══ Page extract

Ian Hickson: If we truly want to make authors have better tools for making their content more compliant, a start would be having the W3C invest more genuinely in its validators. The W3C HTML Validator is one of the user agents that ignores the Content-Type header when it comes to HTML vs XHTML; filed as bug 1500 about a year ago, still unfixed.
Saying that the validator is somebody else’s problem only works if you don’t believe that the problem is important.
Ian Hickson: If we truly want to make authors have better tools for making their content more compliant, a start would be having the W3C invest more genuinely in its validators. The W3C HTML Validator is one of the user agents that ignores the Content-Type header when it comes to HTML vs XHTML; filed as bug 1500 about a year ago, still unfixed.
Saying that the validator is somebody else’s problem only works if you don’t believe that the problem is important.
If people feel that HTML 5 deserves a better validator, I’m willing to invest some time into coding. Are there others interesting in contributing to the coding, the writing up of test cases, or the authoring of documentation?
Another thing that will be needed down the road is somebody to host it. I host the Feed Validator and that gets plenty enough traffic as is, I can only imagine what kind of traffic an HTML validator would have.
I think the W3C Validator has a few other bugs that I continue to hit over the years. But I don’t think hosting should be that much of an issue. I’d be surprised if no one came forward. Perhaps the Web Standards Project would have some leads.
I’d be happy to assist with both test cases and documentation authoring. I still have test case files I built for IE5.5 way back when.
I’d love to write test cases as well as writing code for the validator itself, if it was open source and contributing was as easy as saying “pie”. I can’t help with the hosting, though, but I feel that the employers as well as W3C member companies of some of this blog’s readers (and even owner) perhaps could do something to help? :-)
Anyway, while speaking of content type and validators, why can’t we have one submission form (e.g. validation front page) for any kind of validation? If the validator can sniff what content type the resource at the end of a given URI has, it can then invoke the correct validator. application/xhtml+xml
invokes the XHTML validator, application/atom+xml
invokes the Atom validator, text/html
invokes the HTML validator, text/css
invokes the CSS validator and so on.

════

## Task details:
Answer these questions using the validator thread above.
1. According to Ian Hickson, which header does the W3C HTML Validator ignore when it comes to HTML vs XHTML?
2. Which project is suggested as possibly having leads on hosting?
3. For which browser version did one commenter build test case files?

══ Recorded information

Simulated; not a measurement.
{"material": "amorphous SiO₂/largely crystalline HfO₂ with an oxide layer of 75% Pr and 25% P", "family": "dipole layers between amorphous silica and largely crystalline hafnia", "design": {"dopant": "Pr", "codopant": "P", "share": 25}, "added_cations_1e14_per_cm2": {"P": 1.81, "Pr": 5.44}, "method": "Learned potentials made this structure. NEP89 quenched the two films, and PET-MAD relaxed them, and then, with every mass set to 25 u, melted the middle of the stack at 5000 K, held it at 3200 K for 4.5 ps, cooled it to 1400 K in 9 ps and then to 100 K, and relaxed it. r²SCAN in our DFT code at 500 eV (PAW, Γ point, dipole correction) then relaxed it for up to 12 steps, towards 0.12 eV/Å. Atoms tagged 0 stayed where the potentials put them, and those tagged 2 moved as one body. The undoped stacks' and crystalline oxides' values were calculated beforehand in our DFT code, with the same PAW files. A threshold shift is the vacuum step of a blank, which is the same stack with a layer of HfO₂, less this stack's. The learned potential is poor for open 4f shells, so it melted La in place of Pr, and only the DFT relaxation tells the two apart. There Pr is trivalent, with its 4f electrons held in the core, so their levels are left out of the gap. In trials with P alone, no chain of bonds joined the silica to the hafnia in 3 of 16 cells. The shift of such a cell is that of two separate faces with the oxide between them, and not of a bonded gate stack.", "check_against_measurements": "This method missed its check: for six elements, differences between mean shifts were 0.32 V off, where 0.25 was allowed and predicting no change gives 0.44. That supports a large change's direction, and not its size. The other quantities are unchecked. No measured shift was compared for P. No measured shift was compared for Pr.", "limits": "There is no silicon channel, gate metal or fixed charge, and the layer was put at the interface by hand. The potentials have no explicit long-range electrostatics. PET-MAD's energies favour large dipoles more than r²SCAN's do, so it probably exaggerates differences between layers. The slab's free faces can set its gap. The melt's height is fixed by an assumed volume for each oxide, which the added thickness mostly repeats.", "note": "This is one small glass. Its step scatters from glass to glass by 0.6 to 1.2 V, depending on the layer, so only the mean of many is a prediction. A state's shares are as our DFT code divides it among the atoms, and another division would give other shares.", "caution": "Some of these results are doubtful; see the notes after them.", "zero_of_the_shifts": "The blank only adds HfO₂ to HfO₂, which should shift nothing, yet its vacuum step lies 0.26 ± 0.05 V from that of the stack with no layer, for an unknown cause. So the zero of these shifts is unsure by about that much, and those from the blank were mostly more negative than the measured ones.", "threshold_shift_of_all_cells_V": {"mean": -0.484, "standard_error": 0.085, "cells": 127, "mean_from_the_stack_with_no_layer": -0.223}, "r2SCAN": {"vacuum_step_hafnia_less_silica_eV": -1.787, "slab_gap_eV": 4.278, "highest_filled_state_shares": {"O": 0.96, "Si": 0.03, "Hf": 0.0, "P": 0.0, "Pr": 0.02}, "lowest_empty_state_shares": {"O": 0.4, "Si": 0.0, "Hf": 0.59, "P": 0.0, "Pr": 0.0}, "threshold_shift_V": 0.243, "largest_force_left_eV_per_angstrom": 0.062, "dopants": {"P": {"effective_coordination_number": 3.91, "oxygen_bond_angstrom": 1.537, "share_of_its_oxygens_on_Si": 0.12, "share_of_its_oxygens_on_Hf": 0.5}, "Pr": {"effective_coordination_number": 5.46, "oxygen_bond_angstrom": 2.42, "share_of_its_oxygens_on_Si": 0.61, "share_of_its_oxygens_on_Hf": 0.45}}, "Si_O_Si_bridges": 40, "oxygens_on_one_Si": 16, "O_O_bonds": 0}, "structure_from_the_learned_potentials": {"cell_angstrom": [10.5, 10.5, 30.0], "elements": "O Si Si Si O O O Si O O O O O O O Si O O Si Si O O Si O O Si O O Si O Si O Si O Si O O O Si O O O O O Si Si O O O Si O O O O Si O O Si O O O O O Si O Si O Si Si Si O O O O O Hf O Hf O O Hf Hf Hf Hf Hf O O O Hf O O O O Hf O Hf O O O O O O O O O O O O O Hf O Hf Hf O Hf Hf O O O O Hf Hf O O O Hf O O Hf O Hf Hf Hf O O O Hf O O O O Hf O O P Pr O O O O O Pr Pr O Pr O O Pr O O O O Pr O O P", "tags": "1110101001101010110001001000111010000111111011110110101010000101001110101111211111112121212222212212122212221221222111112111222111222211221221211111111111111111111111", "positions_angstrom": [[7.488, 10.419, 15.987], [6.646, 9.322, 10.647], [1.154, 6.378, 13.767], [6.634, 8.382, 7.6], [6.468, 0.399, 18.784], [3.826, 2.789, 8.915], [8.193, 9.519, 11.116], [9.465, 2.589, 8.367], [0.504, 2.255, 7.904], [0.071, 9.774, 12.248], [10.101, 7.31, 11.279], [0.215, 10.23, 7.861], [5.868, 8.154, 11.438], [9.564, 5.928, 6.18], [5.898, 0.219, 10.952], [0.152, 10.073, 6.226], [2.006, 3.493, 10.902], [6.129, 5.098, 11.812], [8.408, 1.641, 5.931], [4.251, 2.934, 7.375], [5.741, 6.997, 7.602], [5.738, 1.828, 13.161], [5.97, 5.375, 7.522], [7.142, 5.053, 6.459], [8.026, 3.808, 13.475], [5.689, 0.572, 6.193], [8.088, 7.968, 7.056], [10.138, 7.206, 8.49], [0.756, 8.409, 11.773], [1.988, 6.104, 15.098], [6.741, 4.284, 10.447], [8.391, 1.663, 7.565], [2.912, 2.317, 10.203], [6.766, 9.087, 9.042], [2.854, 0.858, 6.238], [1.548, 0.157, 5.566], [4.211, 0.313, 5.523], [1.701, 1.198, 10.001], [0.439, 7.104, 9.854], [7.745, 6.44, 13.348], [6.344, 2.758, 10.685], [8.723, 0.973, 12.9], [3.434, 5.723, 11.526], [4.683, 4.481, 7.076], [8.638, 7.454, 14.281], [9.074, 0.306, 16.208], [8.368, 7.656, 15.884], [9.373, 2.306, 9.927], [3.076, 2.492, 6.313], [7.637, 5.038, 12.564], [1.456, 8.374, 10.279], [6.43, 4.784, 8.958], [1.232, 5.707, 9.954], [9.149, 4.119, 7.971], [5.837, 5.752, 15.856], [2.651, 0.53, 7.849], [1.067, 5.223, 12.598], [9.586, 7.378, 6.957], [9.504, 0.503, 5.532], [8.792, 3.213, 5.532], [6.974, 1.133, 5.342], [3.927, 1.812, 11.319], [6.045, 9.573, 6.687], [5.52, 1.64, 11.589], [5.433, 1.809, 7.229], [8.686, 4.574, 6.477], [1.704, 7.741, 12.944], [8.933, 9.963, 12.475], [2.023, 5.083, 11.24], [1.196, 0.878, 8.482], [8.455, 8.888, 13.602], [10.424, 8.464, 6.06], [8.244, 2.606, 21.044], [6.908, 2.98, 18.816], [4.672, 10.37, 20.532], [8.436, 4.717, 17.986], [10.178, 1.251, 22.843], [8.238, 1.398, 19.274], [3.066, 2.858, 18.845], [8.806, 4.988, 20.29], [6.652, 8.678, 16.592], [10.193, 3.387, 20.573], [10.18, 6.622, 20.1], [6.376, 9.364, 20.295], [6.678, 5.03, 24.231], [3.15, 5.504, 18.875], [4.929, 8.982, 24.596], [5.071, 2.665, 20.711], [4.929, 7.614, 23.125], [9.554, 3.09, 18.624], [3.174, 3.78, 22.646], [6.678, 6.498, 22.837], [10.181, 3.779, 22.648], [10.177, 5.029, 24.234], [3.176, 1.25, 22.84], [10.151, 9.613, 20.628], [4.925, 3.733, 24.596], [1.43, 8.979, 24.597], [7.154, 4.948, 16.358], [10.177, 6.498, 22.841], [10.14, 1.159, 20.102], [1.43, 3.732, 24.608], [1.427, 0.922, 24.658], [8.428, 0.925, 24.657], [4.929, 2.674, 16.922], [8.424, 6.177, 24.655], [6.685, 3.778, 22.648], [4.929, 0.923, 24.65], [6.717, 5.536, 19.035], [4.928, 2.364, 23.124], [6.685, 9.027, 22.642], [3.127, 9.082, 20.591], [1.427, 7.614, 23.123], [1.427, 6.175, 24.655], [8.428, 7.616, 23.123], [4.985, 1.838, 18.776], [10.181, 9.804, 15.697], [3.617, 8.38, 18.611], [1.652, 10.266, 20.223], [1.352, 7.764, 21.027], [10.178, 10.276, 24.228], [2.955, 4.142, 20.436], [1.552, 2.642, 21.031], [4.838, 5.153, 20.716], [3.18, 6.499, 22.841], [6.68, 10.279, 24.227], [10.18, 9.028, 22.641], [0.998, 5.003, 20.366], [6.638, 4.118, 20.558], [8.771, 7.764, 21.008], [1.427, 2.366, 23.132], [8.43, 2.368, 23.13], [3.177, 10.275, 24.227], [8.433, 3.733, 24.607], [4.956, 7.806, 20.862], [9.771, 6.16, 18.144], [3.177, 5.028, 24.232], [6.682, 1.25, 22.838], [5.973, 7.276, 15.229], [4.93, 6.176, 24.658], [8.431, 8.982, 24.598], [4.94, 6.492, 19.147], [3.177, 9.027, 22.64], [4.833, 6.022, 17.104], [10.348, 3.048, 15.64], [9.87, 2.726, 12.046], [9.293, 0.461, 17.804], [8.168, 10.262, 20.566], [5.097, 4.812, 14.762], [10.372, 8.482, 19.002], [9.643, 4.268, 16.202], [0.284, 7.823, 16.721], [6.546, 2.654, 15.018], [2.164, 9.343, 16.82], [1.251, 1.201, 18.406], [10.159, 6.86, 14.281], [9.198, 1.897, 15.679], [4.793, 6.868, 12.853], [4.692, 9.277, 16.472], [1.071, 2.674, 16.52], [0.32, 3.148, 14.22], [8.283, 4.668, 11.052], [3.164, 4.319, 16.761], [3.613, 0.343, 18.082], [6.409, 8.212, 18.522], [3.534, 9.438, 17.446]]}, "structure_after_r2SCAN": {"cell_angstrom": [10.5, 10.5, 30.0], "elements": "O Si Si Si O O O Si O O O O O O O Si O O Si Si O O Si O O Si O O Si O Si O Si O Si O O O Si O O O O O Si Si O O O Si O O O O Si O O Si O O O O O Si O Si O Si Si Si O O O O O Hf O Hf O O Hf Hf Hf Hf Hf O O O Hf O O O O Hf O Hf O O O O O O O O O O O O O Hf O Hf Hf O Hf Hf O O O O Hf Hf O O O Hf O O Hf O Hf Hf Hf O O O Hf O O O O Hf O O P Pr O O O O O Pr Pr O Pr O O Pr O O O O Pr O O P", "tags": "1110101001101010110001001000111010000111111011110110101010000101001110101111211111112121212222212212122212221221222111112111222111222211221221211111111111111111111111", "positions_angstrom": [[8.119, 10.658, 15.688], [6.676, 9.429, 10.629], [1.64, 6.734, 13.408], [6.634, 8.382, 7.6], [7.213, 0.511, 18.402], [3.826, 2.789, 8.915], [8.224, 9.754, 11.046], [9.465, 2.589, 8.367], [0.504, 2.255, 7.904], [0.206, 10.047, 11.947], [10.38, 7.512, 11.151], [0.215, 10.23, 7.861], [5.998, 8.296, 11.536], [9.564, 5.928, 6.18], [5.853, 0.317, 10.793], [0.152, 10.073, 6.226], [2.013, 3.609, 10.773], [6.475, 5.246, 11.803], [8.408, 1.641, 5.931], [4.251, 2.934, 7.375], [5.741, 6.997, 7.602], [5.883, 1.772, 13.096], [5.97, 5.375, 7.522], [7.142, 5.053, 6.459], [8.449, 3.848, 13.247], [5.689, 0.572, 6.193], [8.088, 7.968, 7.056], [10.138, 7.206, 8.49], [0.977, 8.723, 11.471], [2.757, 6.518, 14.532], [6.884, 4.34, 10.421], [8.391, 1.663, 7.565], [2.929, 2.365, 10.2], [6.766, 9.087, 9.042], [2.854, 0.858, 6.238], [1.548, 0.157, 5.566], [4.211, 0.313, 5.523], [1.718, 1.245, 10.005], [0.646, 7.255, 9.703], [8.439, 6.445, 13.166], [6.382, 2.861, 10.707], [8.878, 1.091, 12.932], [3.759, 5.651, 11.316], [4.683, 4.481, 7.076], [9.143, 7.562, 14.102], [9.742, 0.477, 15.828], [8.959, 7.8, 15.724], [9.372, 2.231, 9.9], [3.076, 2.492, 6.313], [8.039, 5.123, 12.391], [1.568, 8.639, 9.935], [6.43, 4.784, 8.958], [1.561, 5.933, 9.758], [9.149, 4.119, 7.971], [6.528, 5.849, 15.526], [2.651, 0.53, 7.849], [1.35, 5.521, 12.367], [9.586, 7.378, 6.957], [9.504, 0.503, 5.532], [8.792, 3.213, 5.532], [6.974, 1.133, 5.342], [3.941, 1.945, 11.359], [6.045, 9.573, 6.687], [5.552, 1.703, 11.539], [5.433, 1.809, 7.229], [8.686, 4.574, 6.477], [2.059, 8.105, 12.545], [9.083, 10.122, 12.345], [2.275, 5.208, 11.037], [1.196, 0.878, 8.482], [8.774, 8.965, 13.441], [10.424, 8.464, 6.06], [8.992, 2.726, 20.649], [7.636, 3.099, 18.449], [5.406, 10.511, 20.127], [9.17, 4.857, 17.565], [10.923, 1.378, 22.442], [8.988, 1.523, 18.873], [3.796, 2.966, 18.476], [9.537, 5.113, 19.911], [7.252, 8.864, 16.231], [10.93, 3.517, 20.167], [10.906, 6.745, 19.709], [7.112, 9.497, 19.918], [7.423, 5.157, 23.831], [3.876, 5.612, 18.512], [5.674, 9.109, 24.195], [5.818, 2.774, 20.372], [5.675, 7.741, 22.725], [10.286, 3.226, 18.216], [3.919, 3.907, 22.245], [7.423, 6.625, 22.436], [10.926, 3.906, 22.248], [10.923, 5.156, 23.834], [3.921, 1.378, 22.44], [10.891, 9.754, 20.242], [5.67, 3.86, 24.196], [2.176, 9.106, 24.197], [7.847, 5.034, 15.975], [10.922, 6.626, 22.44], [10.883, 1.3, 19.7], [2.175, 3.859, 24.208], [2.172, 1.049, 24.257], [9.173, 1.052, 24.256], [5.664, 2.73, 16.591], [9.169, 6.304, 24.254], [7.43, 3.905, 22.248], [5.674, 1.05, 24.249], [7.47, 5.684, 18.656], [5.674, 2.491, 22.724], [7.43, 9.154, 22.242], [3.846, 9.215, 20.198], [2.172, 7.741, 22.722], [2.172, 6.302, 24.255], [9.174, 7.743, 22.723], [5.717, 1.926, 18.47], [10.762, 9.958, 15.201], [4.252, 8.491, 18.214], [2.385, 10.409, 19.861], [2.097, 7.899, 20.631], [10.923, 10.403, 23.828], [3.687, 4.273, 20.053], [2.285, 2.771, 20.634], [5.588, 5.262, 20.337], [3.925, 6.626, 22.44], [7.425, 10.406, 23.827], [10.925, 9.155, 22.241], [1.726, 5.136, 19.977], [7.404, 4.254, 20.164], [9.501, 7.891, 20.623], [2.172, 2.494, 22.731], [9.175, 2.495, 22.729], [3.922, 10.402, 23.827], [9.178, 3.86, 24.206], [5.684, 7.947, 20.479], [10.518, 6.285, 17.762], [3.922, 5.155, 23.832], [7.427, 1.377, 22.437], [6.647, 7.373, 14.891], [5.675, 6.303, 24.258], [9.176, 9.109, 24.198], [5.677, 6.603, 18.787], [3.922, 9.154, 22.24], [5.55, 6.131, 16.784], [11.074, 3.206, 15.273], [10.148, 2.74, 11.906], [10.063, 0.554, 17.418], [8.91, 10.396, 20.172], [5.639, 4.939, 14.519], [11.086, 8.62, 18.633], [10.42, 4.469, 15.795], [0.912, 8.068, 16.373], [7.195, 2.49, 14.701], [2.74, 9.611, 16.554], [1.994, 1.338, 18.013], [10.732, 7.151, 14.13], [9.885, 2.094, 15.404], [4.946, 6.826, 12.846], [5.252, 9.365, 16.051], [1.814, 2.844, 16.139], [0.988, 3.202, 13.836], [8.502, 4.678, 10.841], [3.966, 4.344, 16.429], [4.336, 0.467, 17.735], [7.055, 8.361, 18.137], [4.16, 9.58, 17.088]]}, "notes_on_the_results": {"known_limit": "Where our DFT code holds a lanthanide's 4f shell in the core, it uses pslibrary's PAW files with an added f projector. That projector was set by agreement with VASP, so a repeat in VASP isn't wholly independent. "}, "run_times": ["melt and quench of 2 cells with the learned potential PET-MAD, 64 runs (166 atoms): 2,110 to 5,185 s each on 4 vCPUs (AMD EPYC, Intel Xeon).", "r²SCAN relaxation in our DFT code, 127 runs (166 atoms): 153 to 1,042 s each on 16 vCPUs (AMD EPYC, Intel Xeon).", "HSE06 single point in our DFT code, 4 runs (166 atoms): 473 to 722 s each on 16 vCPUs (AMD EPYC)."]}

════

## Response to the task:
1. The Content-Type header.
2. The Web Standards Project.
3. IE5.5.